As the March 21, 2019 countdown for elections approaches, all eyes will be focused on acting Chief Justice Roxane George, SC, who is slated to hand down decisions on several legal challenges at the High Court today.
These relate to last December’s passage of the no-confidence motion that toppled the David Granger-led coalition Administration after now-expelled Alliance For Change (AFC) Member of Parliament (MP) Charrandas Persaud voted in favour of the Opposition-filed motion.

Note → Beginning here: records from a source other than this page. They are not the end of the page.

## unpassivated AlN(10-10) surface, etch step ClF3(g) → ClF (on 1 N) + 2 F (each on 1 Al) (ClF3 breaking its Cl-F bond), 0.93 nm² surface cell
r2SCAN+rVV10 results
zero-point correction to the reaction energy (from the separated reactants to the product): -0.01 eV

## (2×1)-reconstructed Si(100) surface with each dimer atom capped by one F, Mo atom (bonded to 2 O and 2 Cl) of intact adsorbed MoO2Cl2, adsorbed at an areal density of 0.85/nm²
r2SCAN ΔSCF on r2SCAN+rVV10 geometries results
remark: its lab check passed, but had no case like this; its calibration, in a metal, may not carry over; a bond of the surface opens; less sure, as electrons probably drifted into a level that the hole pulls down; less sure for a transition metal in a compound
core-level Mo 3d5/2 binding energy (from the vacuum level of the adsorbate-free surface, calibrated to one measured line): 237.28 eV

## binding of the CH2N5⁻ anion to [Sn(H2O)5]²⁺ yielding [Sn(CH3N5)(OH)(H2O)2]⁺ + 2 H2O in water, ligand, in any protonation state: 5-aminotetrazolate
LC-ωPBE-D3(BJ)/SMD//B3LYP-D4 with no outer waters results
remark: the same calculation in ωB97M-V/SMD missed its lab check; the method's mean absolute error on like measurements is 8.8 log units
log10 of the binding constant at 25 °C: 14.1

## Sc interstitial in a-Al2O3, average of the lowest-energy sites of the cells
r2SCAN+rVV10 on r2SCAN geometries results
remark: not checked against measurements; a learned potential made the glass; charge or spin leaves the guest in some cells; an electronic state is unsure
transition level above valence band (+2/+1): 3.26 eV

## dmap adsorbed on Ni-terminated δ-Ni2Si(100) (axes b < a < c), dmap: 1-dimethylamino-2-propoxide
rev-vdW-DF2 results
net Bader charge on the adsorbate: -0.66 e
work function change on adsorption (one adsorbate per 1.05 nm²): -1.23 eV
highest harmonic wavenumber of the adsorbate: 3044 cm-1

## gaseous GeF2Br, name: bromodifluorogermyl radical
ωB97X-D3(BJ) results
Hirshfeld charge on the Ge atom: 0.51 e
Hirshfeld charge on each F atom: -0.22 e
Hirshfeld charge on the Br atom: -0.07 e
Hirshfeld spin population on the Ge atom: 0.62
Hirshfeld spin population on each F atom: 0.09
Hirshfeld spin population on the Br atom: 0.21

## amorphous Si2N2O with 1.7 NH2, 3.4 OH and 3.4 NH per nm², reaction N-H* + SiH3Me → N-SiH2Me* + H2 (SiH3Me = methylsilane), 1.18 nm² cell, gas at 10 Pa
transition-state theory on HSE06-D3(BJ)//r2SCAN+rVV10 results
remark: r2SCAN+rVV10 missed its lab check on sticking probabilities; its edge-sharing tetrahedra may be unusually reactive; one patch of a glass that a learned potential made; the slab has a lower form; with estimated vibrations
log10 of the net rate per site in s⁻¹, ignoring competing reactions (150 °C): -12.7
log10 of the net rate per site in s⁻¹, ignoring competing reactions (250 °C): -10.2
log10 of the net rate per site in s⁻¹, ignoring competing reactions (350 °C): -8.5
log10 of the net rate per site in s⁻¹, ignoring competing reactions (450 °C): -7.3

## ZnInGaO4 (R3m), Sc on Zn's site, ordered model, charge +1, no free-carrier scattering, 1e20 defects/cm³
PBEsol (partly with r2SCAN force constants) + T-matrix and Boltzmann transport results
remark: the same calculation in r2SCAN missed its lab check on dopants that give free carriers; the real, disordered material conducts heat much less well
mean phonon-defect scattering rate from the mass change alone (0.5 THz): 0.00054 ns⁻¹
mean phonon-defect scattering rate from the mass change alone (1 THz): 0.0091 ns⁻¹
mean phonon-defect scattering rate from the mass change alone (1.5 THz): 0.049 ns⁻¹
mean phonon-defect scattering rate from the mass change alone (2 THz): 0.21 ns⁻¹
mean phonon-defect scattering rate from the mass change alone (3 THz): 3.2 ns⁻¹
mean phonon-defect scattering rate from the mass change alone (4 THz): 9.0 ns⁻¹

## bare r-TiO2(110) (rutile phase), N atom (in C6H18HfN3; bonded to 2 C and Hf; N-C 1.45 to 1.47 Å, N-Hf 2.07 Å) of the adsorbed product of the step Hf(NMe2)4 → Hf(NMe2)3* + NMe2*, adsorbed at an areal density of 0.87/nm²
r2SCAN ΔSCF on r2SCAN+rVV10 geometries results
remark: not checked against measurements; the product may have lower forms
core-level N 1s binding-energy shift (relative to N bonded to 2 C and Hf in gaseous Hf(NMe2)4): 0.61 eV
initial-state part of the N 1s shift (relative to N bonded to 2 C and Hf in gaseous Hf(NMe2)4): 2.01 eV
final-state (screening) part of the N 1s shift (relative to N bonded to 2 C and Hf in gaseous Hf(NMe2)4): -1.40 eV

## an isolated pair of neutral B and Ni atoms, lowest electronic state found
scalar-relativistic r2SCAN results
highest occupied orbital energy (0.8 Å apart): -3.86 eV
highest occupied orbital energy (0.9 Å apart): -4.01 eV
highest occupied orbital energy (1 Å apart): -4.17 eV
highest occupied orbital energy (1.1 Å apart): -4.35 eV
highest occupied orbital energy (1.2 Å apart): -4.51 eV
highest occupied orbital energy (1.3 Å apart): -4.66 eV

## adsorbate-free Mo(110), reaction SiH4 → SiH3* + H* (dissociative adsorption), 1.12 nm² surface cell
rev-vdW-DF2//r2SCAN+rVV10 results
remark: not checked against measurements
adsorption energy before reaction (negative if bound): -2.44 eV
reaction energy (from the separated reactants to the product): -2.79 eV
reaction energy (from the separated reactants to the product, at the best site found): -2.85 eV

## non-crystalline Al2O3, reaction Al-O + NH3 → Al-NH2 + H-O of one molecule with one Al-O bond, one bond chosen for a low-lying TS, d(Al–O) = 1.88 Å, ∠Al–O–Al = 94° and 131° from this bond, 5 O on the attacked Al, 3 Al on the leaving O
transition-state theory on r2SCAN+rVV10 results
remark: not checked against measurements; a learned potential made the glass; other bonds change too; the search is unsure in glasses with a metal; includes the molecule's move from another atom, where it may react more easily; the attacked bond doesn't fully break; no tunnelling or back reaction
log10 of the rate constant in s⁻¹ (once the molecule is beside the bond, 400 °C): 5.0
log10 of the rate constant in s⁻¹ (once the molecule is beside the bond, 900 °C): 8.6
tetragonal Ta-W-Zn compound Ta5W4Zn (P4/mmm, No. 123) was studied in GGA-PBEsol, where its mean atomic volume equals 16 Å³ per atom.
Within PET-OMat-S (machine-learned potential), orthorhombic magnesium cadmium zinc telluride MgCdZnTe3 (Imm2, No. 44) is found to have a mean atomic volume of 33 Å³ per atom.
monoclinic rubidium silver sulfide RbAgS3 (C2/c, No. 15) was studied in PET-OMat-S+D3(BJ) (machine-learned potential), where its mean atomic volume equals 26 Å³ per atom.
Within GGA-PBEsol, orthorhombic Be2SbN3 (Cmc2_1, No. 36) is found to have a mean atomic volume of 10 Å³ per atom.
Within r2SCAN meta-GGA, Ba6Sr2Pd (Fm-3m) is found to have a mean atomic volume of 59 Å³ per atom.
Within r2SCAN meta-GGA, hexagonal Zn3Se2Te (P6_3mc, No. 186) is found to have a mean atomic volume of 25 Å³ per atom.
Within HSE06 hybrid DFT, monoclinic Rh-Cu-Al compound Rh2CuAl3 (P2/m, No. 10) is found to have a mean atomic volume of 13 Å³ per atom.
orthorhombic Ca-Y-Zn compound CaYZn4 (Immm, No. 71) was studied in PET-OMat-S (machine-learned potential), where its mean atomic volume equals 21 Å³ per atom.
Within GGA-PBEsol, monoclinic ordered Zr1.25Ti0.75O (Cm, No. 8) is found to have a mean atomic volume of 14 Å³ per atom.
V8MoW3Ni4 (I4/mmm) was studied in GGA-PBEsol, where its mean atomic volume equals 13 Å³ per atom.
In8Al (I4/mmm) was studied in GGA-PBEsol, where its mean atomic volume equals 25 Å³ per atom.
Within HSE06 hybrid DFT, tetragonal K2IClF2 (I4mm, No. 107) is found to have a mean atomic volume of 26 Å³ per atom.
Within vdW-DF3-opt2, orthorhombic YScTi2V2Ir4 (C222, No. 21) is found to have a mean atomic volume of 18 Å³ per atom.
triclinic Au-Cu compound Au13Cu2 (P-1, No. 2) was studied in r2SCAN meta-GGA, where its mean atomic volume equals 17 Å³ per atom.
Ti3Fe2Pd (P4/mmm) was studied in GGA-PBEsol, where its mean atomic volume equals 13 Å³ per atom.
Within GGA-PBEsol, In2Ga3P5 (Imm2) is found to have a mean atomic volume of 22 Å³ per atom.
orthorhombic scandium silicide Sc3Si (Pnma, No. 62) was studied in GGA-PBEsol, where its mean atomic volume equals 21 Å³ per atom.
chalcopyrite MgSnAs2 was studied in HSE06 hybrid DFT, where its mean atomic volume equals 28 Å³ per atom.
monoclinic Cd6SSe4Te (C2, No. 5) was studied in PET-MAD-S 1.6 (machine-learned potential), where its mean atomic volume equals 29 Å³ per atom.
AlIn2GaN4 (I-4) was studied in vdW-DF3-opt1, where its mean atomic volume equals 13 Å³ per atom.
hexagonal V-Ni compound VNi3 (P6_3/mmc, No. 194) was studied in r²SCAN+rVV10, where its mean atomic volume equals 11 Å³ per atom. When VNi3 (I4/mmm) is measured, the volume is 11.14 Å³/atom (diffraction).
trigonal cesium rhodium selenide CsRhSe2 (P-3m1, No. 164) was studied in r²SCAN+D3(BJ)-ATM, where its mean atomic volume equals 25 Å³ per atom.
orthorhombic Sr-Pd-Ga compound SrPdGa4 (Cmcm, No. 63) was studied in HSE06 hybrid DFT, where its mean atomic volume equals 20 Å³ per atom.
orthorhombic ordered Cs0.25Rb0.75BrF (Amm2, No. 38) was studied in r2SCAN meta-GGA, where its mean atomic volume equals 28 Å³ per atom.
tetragonal ordered CoGe0.2Si0.8 (P4/m, No. 83) was studied in r2SCAN meta-GGA, where its mean atomic volume equals 11 Å³ per atom.
Within GGA-PBEsol, rhombohedral Pd3Au3Ag3In5Sn (R3, No. 146) is found to have a mean atomic volume of 20 Å³ per atom.
DyAgSb2 (P4/nmm) was studied in GGA-PBEsol, where its mean atomic volume equals 23 Å³ per atom. As measured, it has a volume of 23.78 Å³/atom (diffraction).
cubic ordered Al0.75Ga0.25As (P-43m, No. 215) was studied in GGA-PBEsol, where its mean atomic volume equals 23 Å³ per atom.
monoclinic yttrium selenide Y2Se3 (C2/c, No. 15) was studied in HSE06 hybrid DFT, where its mean atomic volume equals 29 Å³ per atom.
cubic cesium indium bromide CsInBr3 (Fm-3m, No. 225) was studied in r2SCAN meta-GGA, where its mean atomic volume equals 38 Å³ per atom.
Within GGA-PBEsol, rhombohedral perovskite LaCuO3 is found to have a mean atomic volume of 11 Å³ per atom. Measurements on it find a volume of 11.54 Å³/atom (diffraction).
Within WC, MnFe3Te4 (P-43m) (remark: not the ground state) is found to have a mean atomic volume of 21 Å³ per atom.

One of the cases to be ruled upon today is that of Government supporter Campton Reid, who is challenging the validity of Persaud’s vote, stating that he had falsely declared that he was a Guyanese citizen. Opposition Leader Bharrat Jagdeo, through Attorney Anil Nandlall, obtained approval to become a party to the proceedings. Jagdeo had pointed to political issues that could have far-reaching implications for national democracy, peace, order, and good governance in Guyana. As such, he believes that filing a legal action will help to diminish the possibility of this ever occurring.
The other case filed on behalf of Government by Attorney General (AG) Basil Williams seeks to have the court put on hold the enforcement of the no-confidence resolution, which came into effect on December 21, 2018. Williams, who is seeking relief under the Constitution, wants the court to rule on whether the Speaker’s decision on the December 21, 2018 motion was indeed carried by a majority of all elected members and whether or not the 33 to 32 breakdown means it was validly passed.
On Wednesday, AG Williams presented further submissions before Chief Justice (ag) George.
In his petition that was filed separately from the dual citizenship challenge, Williams argued that the current total of elected members of the National Assembly was 65 and the majority of members legally prescribed by Article 106 (6) of the Constitution is tantamount to an absolute majority that legally requires a vote of 34 or more. This contention has been Government’s position ever since Attorney Nigel Hughes, husband of Government Telecommunications Minister Cathy Hughes, raised the argument.
The Opposition disagrees with this position and believes that the Government is attempting to buy time in office. Under the Constitution, on the passage of a no-confidence motion, elections must be called within three months. If additional time is needed, then there must be agreement of two-thirds of the National Assembly.
Acting Chief Justice George will also rule on Attorney and Chartered Accountant Christopher Ram’s case to have the High Court validate the no-confidence resolution and have Government comply with constitutional provisions to demit office and call elections no later than March of this year. Ram has also argued that Cabinet’s failure to resign with all convenient speed and to fix an elections date could lead to uncertainty and constitutional crisis.
Ram had provided a certified copy of the no-confidence resolution as provided by Clerk of the National Assembly, Sherlock Isaacs as part of his evidence to support his case.
On Monday, the Opposition Leader reiterated that with each day that passes without President David Granger announcing a date for General and Regional Elections, Guyana slipped closer to a constitutional crisis.
Jagdeo on Monday hosted meetings at his Church Street, Georgetown office with foreign diplomats to apprise them of the political situation in Guyana following the no-confidence resolution and to voice the parliamentary Opposition’s concerns.
“They’re (Government) behaving as if nothing happened and we’re in a normal situation, when we’re heading to a constitutional crisis. So, I pointed out clearly about that rapid pathway to a constitutional crisis and what will take place once the country gets into that situation, how we will act. And you are aware in the public domain what the approach will be on our side.”